> _What the exercise asks_: List all the clock times shown in the forum thread on metric and Imperial measurement, in the order they appear.

> _Page text_:
View Full Version : more accurate or more precise (non gun talk)

Punisher11

04-04-2012, 01:21 PM

since i only had christopher and tony to talk to this morning, i thought i would bring this up here

is it proper to say metric is more accurate or more precise in comparison with standard/Imperial?

(Yes is said standard, Kenny Powers MFCEO Blades bitch, we set bars and crap).

I mention it because im wondering, if there are differences here (in a form of measurement) can that be applied else where, such as time?

I think it depends on what is being measured and the scale of the measurement. But you could go back and forth. For example, 1mm = 0.03937 inches. Now in terms of something that needs to be precise that decimal inch ismore mathematically accurate but it also complicates things because you're talking about decimal units that are not easy to visualize. Plus if rounding starts to occur, then things get really wacky.

On the flip size you could consider Celsius to Fahrenheit the same way. 0f = -17.78c.

However neither argument is valid if you are consistently using the same measurement system. Accuracy is only questionable when converting into either a) a different unit say length to capacity b) into an entirely different system like Imperial to Metric.

Since both are based on a combination of math and physical objects it's all a matter of relevance to the situation.

Metric makes a lot more sense mathematically being base 10.

Harry

04-04-2012, 02:07 PM

I don't understand how it could be more precise. It's just numbers.

I don't understand how it could be more precise. It's just numbers.

Both are precise; the question is would one be more precise?

Punisher11

04-04-2012, 03:37 PM

Both are precise; the question is would one be more precise?

bingo.

> _Record extracts_:
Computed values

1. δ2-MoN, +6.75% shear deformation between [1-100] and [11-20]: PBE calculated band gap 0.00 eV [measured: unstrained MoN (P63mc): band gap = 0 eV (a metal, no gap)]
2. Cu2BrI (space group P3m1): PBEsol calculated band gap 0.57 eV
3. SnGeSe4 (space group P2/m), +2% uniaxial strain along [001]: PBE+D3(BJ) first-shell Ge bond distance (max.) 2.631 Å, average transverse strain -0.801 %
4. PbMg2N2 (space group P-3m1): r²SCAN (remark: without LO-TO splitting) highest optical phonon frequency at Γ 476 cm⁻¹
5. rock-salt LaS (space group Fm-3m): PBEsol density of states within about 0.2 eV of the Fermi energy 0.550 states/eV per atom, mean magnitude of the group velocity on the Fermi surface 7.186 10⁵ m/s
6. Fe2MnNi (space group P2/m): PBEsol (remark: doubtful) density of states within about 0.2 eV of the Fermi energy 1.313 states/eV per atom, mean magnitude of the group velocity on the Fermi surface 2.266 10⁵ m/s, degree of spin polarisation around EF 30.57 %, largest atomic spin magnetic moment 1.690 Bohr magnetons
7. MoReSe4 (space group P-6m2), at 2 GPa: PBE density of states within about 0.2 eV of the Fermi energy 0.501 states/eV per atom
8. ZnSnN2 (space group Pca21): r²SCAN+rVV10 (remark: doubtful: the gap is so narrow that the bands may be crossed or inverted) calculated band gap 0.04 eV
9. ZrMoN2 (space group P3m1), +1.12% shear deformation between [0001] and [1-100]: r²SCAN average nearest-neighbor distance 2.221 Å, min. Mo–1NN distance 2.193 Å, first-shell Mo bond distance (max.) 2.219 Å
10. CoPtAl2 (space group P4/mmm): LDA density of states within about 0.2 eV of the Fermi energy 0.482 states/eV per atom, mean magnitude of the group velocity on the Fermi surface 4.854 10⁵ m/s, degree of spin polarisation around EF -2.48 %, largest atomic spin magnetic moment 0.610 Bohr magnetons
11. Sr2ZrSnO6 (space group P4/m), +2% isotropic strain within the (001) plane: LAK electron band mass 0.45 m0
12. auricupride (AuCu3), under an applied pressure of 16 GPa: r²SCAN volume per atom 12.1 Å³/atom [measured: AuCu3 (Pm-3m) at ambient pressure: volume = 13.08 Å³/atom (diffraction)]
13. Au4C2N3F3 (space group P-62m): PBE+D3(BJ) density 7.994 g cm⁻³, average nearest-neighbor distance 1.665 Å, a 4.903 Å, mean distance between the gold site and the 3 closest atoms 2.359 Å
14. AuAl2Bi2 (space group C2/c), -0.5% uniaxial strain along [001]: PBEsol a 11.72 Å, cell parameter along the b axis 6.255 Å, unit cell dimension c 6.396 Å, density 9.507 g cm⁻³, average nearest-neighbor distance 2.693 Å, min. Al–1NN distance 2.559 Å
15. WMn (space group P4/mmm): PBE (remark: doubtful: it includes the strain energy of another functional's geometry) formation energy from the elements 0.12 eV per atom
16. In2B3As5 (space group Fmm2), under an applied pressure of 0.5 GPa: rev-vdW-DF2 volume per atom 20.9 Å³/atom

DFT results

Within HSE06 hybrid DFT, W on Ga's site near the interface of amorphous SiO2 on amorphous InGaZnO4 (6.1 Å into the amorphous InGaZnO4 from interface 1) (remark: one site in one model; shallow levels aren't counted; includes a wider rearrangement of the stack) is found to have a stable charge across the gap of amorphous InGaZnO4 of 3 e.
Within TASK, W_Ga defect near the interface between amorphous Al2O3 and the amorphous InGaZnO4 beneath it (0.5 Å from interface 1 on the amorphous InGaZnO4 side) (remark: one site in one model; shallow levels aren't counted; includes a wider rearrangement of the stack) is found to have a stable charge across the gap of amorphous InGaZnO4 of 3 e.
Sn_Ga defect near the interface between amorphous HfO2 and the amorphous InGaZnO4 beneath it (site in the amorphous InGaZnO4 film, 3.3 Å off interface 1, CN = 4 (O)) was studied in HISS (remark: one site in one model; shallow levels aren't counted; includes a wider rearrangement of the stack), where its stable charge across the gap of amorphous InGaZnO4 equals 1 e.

> _Result of the task_: 01:21 PM, 02:07 PM, 03:37 PM